The influence of plasma lensing magnification to the luminosity function of fast radio bursts

Abstract

Small scale clumps of ionized gas have been suggested by observations in interstellar medium and circumgalactic medium. The propagation of radio signals can be deflected by these plasma clumps, i.e. plasma lensing. One observable consequence is the magnification and demagnification of background sources. These effects distort the observed luminosity function and potentially introduce bias into population studies. In this work, we investigate these effects on fast radio bursts using Gaussian plasma clumps distributed across multiple lens planes within a small field of view. The central electron density for each clump is sampled from uniform, log-normal, and Gaussian distributions. Two analytical models are employed to mimic the intrinsic luminosity function. Our results show that plasma lensing can modify the observed luminosity functions. On one hand, our model shows that radio sources may be demagnified below the detection threshold, the strength varies between ~1-15% depending on the ionized gas model and the source redshift. On the other hand, magnification can produce anomalously bright sources at the high luminosity end. Both effects introduce potential biases in inferred source properties. The lensing strength correlates with the power spectrum of free electron density. However, scattering effect in the host galaxy or in the Milky Way can suppress the plasma lensing effects.

Figures (7)

• Figure 1: The ratio $\theta_0/\sigma$ of plasma lensing as a function of the lensing scale for different electron densities. The solid curves represent the case for a source at $z_s=3.0$ and a lens at $z_d=0.5$, while the dotted curves correspond to a source at $z_s=0.5$ and a lens at $z_d=0.1$. The black, blue and red curves indicate results for the density ($n_e$) of $0.001$cm$^{-3}$, $0.01$cm$^{-3}$ and $0.05$cm$^{-3}$ respectively.
• Figure 2: The lensing probability for $\mu<\mu_t$ is shown as a function of lens redshift for a single Gaussian profile.
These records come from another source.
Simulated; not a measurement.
{"formula": "CuZn3InS5", "space_group": "P1", "property": "Bader charges", "method": {"name": "r²SCAN, with Bader's analysis of the density", "program": "our DFT code", "known_error": "In our tests on over 100 crystals, our DFT code's and VASP's mean charges of an element differed by 0.01 e in the median, and by about 0.3 e at most, in perchlorates, where our DFT code's match a calculation with all the electrons."}, "notes": ["A Bader charge is not an oxidation state: in a salt it's usually smaller, and in an alloy it also counts how the atoms share the space.", "Our own script averages the atoms' charges, and gives any maximum of the density on a bond between two like atoms of a non-metal or metalloid to those atoms.", "The remaining notes are on the crystal's structure and ground state.", "r²SCAN puts Cu's and Ag's filled d levels too high, so such a compound's gap is typically 0.6 to 1.1 eV too narrow, and can close."], "values": {"mean_charges_e": {"Cu": 0.53, "Zn": 0.96, "In": 1.34, "S": -0.95}, "mean_basin_volumes_Å3": {"Cu": 14.2, "Zn": 13.2, "In": 18.4, "S": 26.0}}, "structure": {"cell": {"a": 6.321, "b": 6.658, "c": 10.172, "alpha": 109.11, "beta": 90.02, "gamma": 89.98}, "sites": [["Cu", "1a", 0, 0, 0], ["Cu", "1a", 0.4994, 0.8711, 0.3974], ["Zn", "1a", 0.0033, 0.2025, 0.4015], ["Zn", "1a", 0.4972, 0.2647, 0.2067], ["Zn", "1a", 0.496, 0.4627, 0.5892], ["Zn", "1a", 0.4987, 0.6694, 0.0017], ["Zn", "1a", 0.9902, 0.4019, 0.7943], ["Zn", "1a", 0.9972, 0.7993, 0.598], ["In", "1a", 0.4989, 0.0613, 0.7993], ["In", "1a", 0.9978, 0.5982, 0.1997], ["S", "1a", 0.3627, 0.9985, 0.0099], ["S", "1a", 0.3656, 0.4141, 0.797], ["S", "1a", 0.3674, 0.7904, 0.5868], ["S", "1a", 0.3694, 0.1954, 0.3999], ["S", "1a", 0.3906, 0.5999, 0.2007], ["S", "1a", 0.8625, 0.8798, 0.4076], ["S", "1a", 0.8675, 0.2476, 0.1985], ["S", "1a", 0.8677, 0.6711, 0.9895], ["S", "1a", 0.8672, 0.4696, 0.5974], ["S", "1a", 0.8913, 0.0675, 0.8014]], "relaxed_in": "r²SCAN", "starting_structure": "a calculated one from the Materials Project"}, "ground_state": {"method": "r²SCAN", "program": "our DFT code", "energy_above_hull_meV_per_atom": 11, "magnetic_order": "none"}, "run_times": {"this_property": ["Our DFT code, r²SCAN single point with Bader charges (20 atoms, 96 k-points): 58 s on 16 vCPUs (Intel Xeon)."]}}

VCl2(NMe2)⁻ + Cl (X = NMe2, dimethylamido)", "note": "In the reference determinant of B2GP-PLYP-D3(BJ), VCl3(NMe2) is a mixture of spins (⟨S²⟩ is 1.42, against 0.75 for a pure doublet), which makes B2GP-PLYP-D3(BJ) less sure.", "ωB97M-V": 1.29, "PBE0-D3(BJ)": 1.59, "r²SCAN-D4": 2.18, "B2GP-PLYP-D3(BJ)": 1.08}, {"member": "e⁻ + VCl3(OEt) → VCl2(OEt)⁻ + Cl (X = OEt, ethoxo)", "ωB97M-V": 0.83, "PBE0-D3(BJ)": 1.12, "r²SCAN-D4": 1.76, "B2GP-PLYP-D3(BJ)": 1.43}, {"member": "e⁻ + VCl3(SH) → VCl2(SH)⁻ + Cl (X = SH, sulfanyl)", "note": "ωB97M-V is 0.65 eV from CCSD(T) for this value, so the main value is unsure. CCSD(T) is unsure, since its triples move it by 1.31 eV for this value.", "ωB97M-V": 0.18, "PBE0-D3(BJ)": 0.56, "r²SCAN-D4": 1.22, "B2GP-PLYP-D3(BJ)": 0.92, "CCSD(T)": 0.82}, {"member": "e⁻ + VCl3(SMe) → VCl2(SMe)⁻ + Cl (X = SMe, methanethiolato)", "note": "ωB97M-V lies 0.38 eV outside the other functionals' range for this value, so the main value is unsure. In smaller compounds of transition metals where it did so, CCSD(T) usually lay towards the others.", "ωB97M-V": 0.48, "PBE0-D3(BJ)": 0.86, "r²SCAN-D4": 1.52, "B2GP-PLYP-D3(BJ)": 1.29}], "agreement": {"margin": 0.05, "all methods": {"on_each_member's_sign": {"agree": 9, "disagree": 3}, "on_each_pair's_order": {"agree": 44, "disagree": 13, "too_close_to_tell": 9}}, "PBE0-D3(BJ) against ωB97M-V": {"on_each_member's_sign": {"agree": 9, "disagree": 2, "too_close_to_tell": 1}, "on_each_pair's_order": {"agree": 63, "disagree": 0, "too_close_to_tell": 3}, "mean_difference": 0.32, "mean_absolute_difference_as_percent_of_the_mean_size": 46.4, "mean_absolute_difference_in_changes_between_members_as_percent_of_their_mean_size": 10.7}, "r²SCAN-D4 against ωB97M-V": {"on_each_member's_sign": {"agree": 9, "disagree": 3}, "on_each_pair's_order": {"agree": 61, "disagree": 0, "too_close_to_tell": 5}, "mean_difference": 0.924, "mean_absolute_difference_as_percent_of_the_mean_size": 134.1, "mean_absolute_difference_in_changes_between_members_as_percent_of_their_mean_size": 20.8}, "B2GP-PLYP-D3(BJ) against ωB97M-V": {"on_each_member's_sign": {"agree": 9, "disagree": 3}, "on_each_pair's_order": {"agree": 44, "disagree": 12, "too_close_to_tell": 10}, "mean_difference": 0.405, "mean_absolute_difference_as_percent_of_the_mean_size": 65.8, "mean_absolute_difference_in_changes_between_members_as_percent_of_their_mean_size": 57.0}, "CCSD(T) against ωB97M-V": {"on_each_member's_sign": {"agree": 3, "disagree": 1}, "on_each_pair's_order": {"agree": 6, "disagree": 0}, "mean_difference": 0.573, "mean_absolute_difference_as_percent_of_the_mean_size": 126.5, "mean_absolute_difference_in_changes_between_members_as_percent_of_their_mean_size": 21.6}}}]}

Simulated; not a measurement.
{"formula": "Bi14Mo5O36", "space_group": "C2", "property": "Raman spectrum", "method": {"name": "harmonic modes at Γ, from force constants, Born charges and Raman tensors by perturbation theory in r²SCAN, with Placzek's formula for a powder's areas at 532 nm and 300 K, off resonance", "program": "The DFT code, with our own scripts for the modes, their symmetries and their areas", "known_error": "In our tests on 40 insulators, half of 110 measured Raman lines were met within 1.4%, and nine in ten within 7%; the line of largest area was the one that is measured strongest in 8 of 10 crystals (whose spectra we took from memory), and no efficiency was set against a measured one."}, "notes": ["Strongest means of largest area. Widths aren't calculated, and a narrow line may stand taller.", "Only a few kinds of bond are examined in naming a mode's motion, so it may also stretch others.", "Polar modes are given at their transverse frequencies, with only the Raman area that is scattered within about 15 cm⁻¹ of those. Their longitudinal and oblique waves scatter at other frequencies, and are left out of the lines, the total and the shares.", "The vibrations are calculated without spin–orbit coupling, which can shift them with such heavy atoms.", "Stability away from Γ wasn't calculated."], "caution": "Some of these results are doubtful; see the notes after them.", "structure": {"cell": {"a": 34.482, "b": 5.665, "c": 8.664, "beta": 99.48}, "sites": [["Bi", "4c", 0.0263, 0, 0.327], ["Bi", "4c", 0.0518, 0.5, 0.6067], ["Bi", "4c", 0.1049, 0.4772, 0.2676], ["Bi", "4c", 0.1301, 0.9735, 0.557], ["Bi", "4c", 0.1805, 0.0077, 0.2252], ["Bi", "4c", 0.2101, 0.5616, 0.5322], ["Bi", "4c", 0.2414, 0.0032, 0.8111], ["Mo", "2a", 0, 0.4906, 0], ["Mo", "4c", 0.0813, 0.9862, 0.94], ["Mo", "4c", 0.1611, 0.5157, 0.9007], ["O", "2b", 0, 0.2136, 0.5], ["O", "2b", 0, 0.7106, 0.5], ["O", "4c", 0.0137, 0.3199, 0.8451], ["O", "4c", 0.0393, 0.6707, 0.0896], ["O", "4c", 0.0451, 0.8552, 0.7942], ["O", "4c", 0.0683, 0.1389, 0.1049], ["O", "4c", 0.0733, 0.2666, 0.4287], ["O", "4c", 0.0764, 0.7555, 0.4466], ["O", "4c", 0.1052, 0.1895, 0.8351], ["O", "4c", 0.1181, 0.7768, 0.0165], ["O", "4c", 0.1282, 0.6139, 0.7291], ["O", "4c", 0.1497, 0.2128, 0.3777], ["O", "4c", 0.1525, 0.7272, 0.3924], ["O", "4c", 0.1559, 0.3711, 0.0839], ["O", "4c", 0.1918, 0.3157, 0.819], ["O", "4c", 0.195, 0.7467, 0.9577], ["O", "4c", 0.198, 0.9095, 0.6251], ["O", "4c", 0.2317, 0.7313, 0.3422], ["O", "4c", 0.2329, 0.2142, 0.3064]], "relaxed_in": "r²SCAN", "starting_structure": "a calculated one from the Materials Project"}, "values": {"lines_allowed_by_symmetry": 162, "strongest_line_cm-1": 872, "strongest_line_percent_of_area": 23, "strongest_line_efficiency_1e-9_per_cm_per_sr": 800, "total_efficiency_1e-9_per_cm_per_sr": 3500, "lines": [{"frequency_cm-1": 28, "symmetry": "A", "area_percent_of_strongest": null, "kinetic_energy_and_motion": "Bi 46%, O 38%, Mo 16%"}, {"frequency_cm-1": 29, "symmetry": "B", "area_percent_of_strongest": null, "kinetic_energy_and_motion": "Bi 64%, O 29%"}, {"frequency_cm-1": 34, "symmetry": "A", "area_percent_of_strongest": null, "kinetic_energy_and_motion": "Bi 57%, O 31%"}, {"frequency_cm-1": 34, "symmetry": "B", "area_percent_of_strongest": null, "kinetic_energy_and_motion": "Bi 81%"}, {"frequency_cm-1": 38, "symmetry": "A", "area_percent_of_strongest": null, "kinetic_energy_and_motion": "Bi 60%, O 29%"}, {"frequency_cm-1": 41, "symmetry": "B", "area_percent_of_strongest": null, "kinetic_energy_and_motion": "Bi 54%, O 27%, Mo 19%"}, {"frequency_cm-1": 46, "symmetry": "B", "area_percent_of_strongest": null, "kinetic_energy_and_motion": "Bi 84%"}, {"frequency_cm-1": 48, "symmetry": "B", "area_percent_of_strongest": null, "kinetic_energy_and_motion": "Bi 41%, O 31%, Mo 28%"}, {"frequency_cm-1": 49, "symmetry": "A", "area_percent_of_strongest": null, "kinetic_energy_and_motion": "Bi 74%"}, {"frequency_cm-1": 53, "symmetry": "B", "area_percent_of_strongest": 3, "kinetic_energy_and_motion": "Bi 73%, O 23%"}, {"frequency_cm-1": 55, "symmetry": "B", "area_percent_of_strongest": 3, "kinetic_energy_and_motion": "Bi 43%, O 40%, Mo 16%"}, {"frequency_cm-1": 57, "symmetry": "A", "area_percent_of_strongest": 7, "kinetic_energy_and_motion": "Bi 56%, O 32%"}, {"frequency_cm-1": 59, "symmetry": "A", "area_percent_of_strongest": 4, "kinetic_energy_and_motion": "Bi 69%, O 17%"}, {"frequency_cm-1": 60, "symmetry": "A", "area_percent_of_strongest": 4, "kinetic_energy_and_motion": "Bi 89%"}, {"frequency_cm-1": 63, "symmetry": "B", "area_percent_of_strongest": 1, "kinetic_energy_and_motion": "Bi 75%, O 15%"}, {"frequency_cm-1": 64, "symmetry": "B", "area_percent_of_strongest": "<1", "kinetic_energy_and_motion": "Bi 67%, O 20%"}, {"frequency_cm-1": 65, "symmetry": "A", "area_percent_of_strongest": 1, "kinetic_energy_and_motion": "Bi 56%, O 25%, Mo 19%"}, {"frequency_cm-1": 69, "symmetry": "B", "area_percent_of_strongest": 2, "kinetic_energy_and_motion": "Bi 71%"}, {"frequency_cm-1": 69, "symmetry": "A", "area_percent_of_strongest": 6, "kinetic_energy_and_motion": "Bi 83%"}, {"frequency_cm-1": 70, "symmetry": "A", "area_percent_of_strongest": 4, "kinetic_energy_and_motion": "Bi 67%, O 18%"}, {"frequency_cm-1": 73, "symmetry": "B", "area_percent_of_strongest": "<1", "kinetic_energy_and_motion": "Bi 57%, O 23%, Mo 20%"}, {"frequency_cm-1": 73, "symmetry": "A", "area_percent_of_strongest": 1, "kinetic_energy_and_motion": "Bi 66%, O 20%"}, {"frequency_cm-1": 74, "symmetry": "A", "area_percent_of_strongest": 2, "kinetic_energy_and_motion": "Bi 83%"}, {"frequency_cm-1": 74, "symmetry": "B", "area_percent_of_strongest": "<1", "kinetic_energy_and_motion": "Bi 78%"}, {"frequency_cm-1": 76, "symmetry": "B", "area_percent_of_strongest": "<1", "kinetic_energy_and_motion": "Bi 67%, O 20%"}, {"frequency_cm-1": 77, "symmetry": "B", "area_percent_of_strongest": 1, "kinetic_energy_and_motion": "Bi 51%, Mo 25%, O 24%"}, {"frequency_cm-1": 78, "symmetry": "A", "area_percent_of_strongest": 2, "kinetic_energy_and_motion": "Bi 55%, O 24%, Mo 21%"}, {"frequency_cm-1": 82, "symmetry": "B", "area_percent_of_strongest": "<1", "kinetic_energy_and_motion": "Bi 57%, O 22%, Mo 21%"}, {"frequency_cm-1": 82, "symmetry": "A", "area_percent_of_strongest": 2, "kinetic_energy_and_motion": "Bi 51%, Mo 26%, O 24%"}, {"frequency_cm-1": 86, "symmetry": "A", "area_percent_of_strongest": 3, "kinetic_energy_and_motion": "Bi 65%, O 18%, Mo 17%"}, {"frequency_cm-1": 90, "symmetry": "B", "area_percent_of_strongest": 1, "kinetic_energy_and_motion": "Bi 53%, O 27%, Mo 20%"}, {"frequency_cm-1": 91, "symmetry": "B", "area_percent_of_strongest": 2, "kinetic_energy_and_motion": "Bi 68%, O 24%"}, {"frequency_cm-1": 91, "symmetry": "A", "area_percent_of_strongest": 1, "kinetic_energy_and_motion": "Bi 71%, O 15%"}, {"frequency_cm-1": 92, "symmetry": "A", "area_percent_of_strongest": 5, "kinetic_energy_and_motion": "Bi 49%, O 36%, Mo 15%"}, {"frequency_cm-1": 94, "symmetry": "B", "area_percent_of_strongest": 1, "kinetic_energy_and_motion": "O 40%, Bi 37%, Mo 23%"}, {"frequency_cm-1": 95, "symmetry": "A", "area_percent_of_strongest": 2, "kinetic_energy_and_motion": "Bi 49%, O 27%, Mo 24%"}, {"frequency_cm-1": 95, "symmetry": "B", "area_percent_of_strongest": 2, "kinetic_energy_and_motion": "Bi 48%, O 29%, Mo 23%"}, {"frequency_cm-1": 100, "symmetry": "A", "area_percent_of_strongest": 4, "kinetic_energy_and_motion": "O 44%, Bi 43%"}, {"frequency_cm-1": 101, "symmetry": "B", "area_percent_of_strongest": 3, "kinetic_energy_and_motion": "Bi 61%, O 24%, Mo 16%"}, {"frequency_cm-1": 104, "symmetry": "A", "area_percent_of_strongest": 2, "kinetic_energy_and_motion": "Bi 44%, O 34%, Mo 22%"}, {"frequency_cm-1": 104, "symmetry": "B", "area_percent_of_strongest": "<1", "kinetic_energy_and_motion": "Bi 62%, O 33%"}, {"frequency_cm-1": 112, "symmetry": "A", "area_percent_of_strongest": 1, "kinetic_energy_and_motion": "O 49%, Bi 33%, Mo 18%"}, {"frequency_cm-1": 114, "symmetry": "B", "area_percent_of_strongest": 2, "kinetic_energy_and_motion": "Bi 41%, O 34%, Mo 25%"}, {"frequency_cm-1": 119, "symmetry": "A", "area_percent_of_strongest": 5, "kinetic_energy_and_motion": "Bi 70%, O 27%"}, {"frequency_cm-1": 121, "symmetry": "B", "area_percent_of_strongest": "<1", "kinetic_energy_and_motion": "O 66%, Mo 22%"}, {"frequency_cm-1": 121, "symmetry": "A", "area_percent_of_strongest": 1, "kinetic_energy_and_motion": "Bi 56%, O 34%"}, {"frequency_cm-1": 124, "symmetry": "B", "area_percent_of_strongest": "<1", "kinetic_energy_and_motion": "Bi 77%, O 20%"}, {"frequency_cm-1": 128, "symmetry": "A", "area_percent_of_strongest": "<1", "kinetic_energy_and_motion": "O 51%, Bi 32%, Mo 17%"}, {"frequency_cm-1": 130, "symmetry": "B", "area_percent_of_strongest": 1, "kinetic_energy_and_motion": "Bi 68%, O 26%"}, {"frequency_cm-1": 133, "symmetry": "A", "area_percent_of_strongest": 5, "kinetic_energy_and_motion": "Bi 74%, O 20%"}, {"frequency_cm-1": 136, "symmetry": "B", "area_percent_of_strongest": "<1", "kinetic_energy_and_motion": "Bi 56%, O 41%"}, {"frequency_cm-1": 139, "symmetry": "A", "area_percent_of_strongest": 7, "kinetic_energy_and_motion": "Bi 83%"}, {"frequency_cm-1": 139, "symmetry": "B", "area_percent_of_strongest": 4, "kinetic_energy_and_motion": "Bi 45%, O 44%"}, {"frequency_cm-1": 140, "symmetry": "B", "area_percent_of_strongest": 2, "kinetic_energy_and_motion": "Bi 61%, O 29%"}, {"frequency_cm-1": 141, "symmetry": "A", "area_percent_of_strongest": 1, "kinetic_energy_and_motion": "Bi 48%, O 30%, Mo 22%"}, {"frequency_cm-1": 146, "symmetry": "A", "area_percent_of_strongest": 2, "kinetic_energy_and_motion": "Bi 63%, O 28%"}, {"frequency_cm-1": 147, "symmetry": "B", "area_percent_of_strongest": "<1", "kinetic_energy_and_motion": "Bi 48%, O 44%"}, {"frequency_cm-1": 150, "symmetry": "A", "area_percent_of_strongest": "<1", "kinetic_energy_and_motion": "Bi 71%, O 24%"}, {"frequency_cm-1": 154, "symmetry": "A", "area_percent_of_strongest": "<1", "kinetic_energy_and_motion": "Bi 83%"}, {"frequency_cm-1": 157, "symmetry": "B", "area_percent_of_strongest": 1, "kinetic_energy_and_motion": "O 58%, Bi 24%, Mo 18%"}, {"frequency_cm-1": 158, "symmetry": "B", "area_percent_of_strongest": 1, "kinetic_energy_and_motion": "O 50%, Bi 35%"}, {"frequency_cm-1": 162, "symmetry": "B", "area_percent_of_strongest": "<1", "kinetic_energy_and_motion": "O 64%, Bi 34%"}, {"frequency_cm-1": 171, "symmetry": "B", "area_percent_of_strongest": 2, "kinetic_energy_and_motion": "O 71%, Mo 19%"}, {"frequency_cm-1": 171, "symmetry": "A", "area_percent_of_strongest": 1, "kinetic_energy_and_motion": "O 73%, Mo 18%"}, {"frequency_cm-1": 182, "symmetry": "A", "area_percent_of_strongest": 2, "kinetic_energy_and_motion": "O 86%; turns MoO₄ groups"}, {"frequency_cm-1": 183, "symmetry": "B", "area_percent_of_strongest": 1, "kinetic_energy_and_motion": "O 83%"}, {"frequency_cm-1":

The source redshift is $z_s=3.0$. The solid (dotted) curves represent the results for observational frequencies $\nu=1$ and $\nu=1.5$ GHz, respectively.
• Figure 3: The luminosity function before and after a single Gaussian plasma lens. The gray shaded histograms represent the initial source distributions. The red histogram shows the distribution after lensing. The vertical lines mark the mock detection limits. From top to bottom, the initial luminosity functions correspond to the broken power-law and Schechter function, respectively.
• Figure 4: The ratio of sources within the detection limit after lensing demagnification. The solid (dashed) lines show the result using a broken-power (Schechter) function. The black (blue) curves show the detection limit of 1 (5) mJy, which corresponding to $0.4$ (2)$\times10^{41}$erg s$^{-1}$ at redshift $3.0$.
• Figure 5: The power spectrum of the 2D plasma density in one redshift bin is shown. The purple and cyan lines represent the theoretical power spectrum proportional to $\propto k^{-11/6}$ and $\propto k^{-11/3}$ respectively. $S1-$log-normal, $S2-$Gaussian, $S3-$log-normal with large clumps, $S1u-$log-normal with uniform clump size distribution.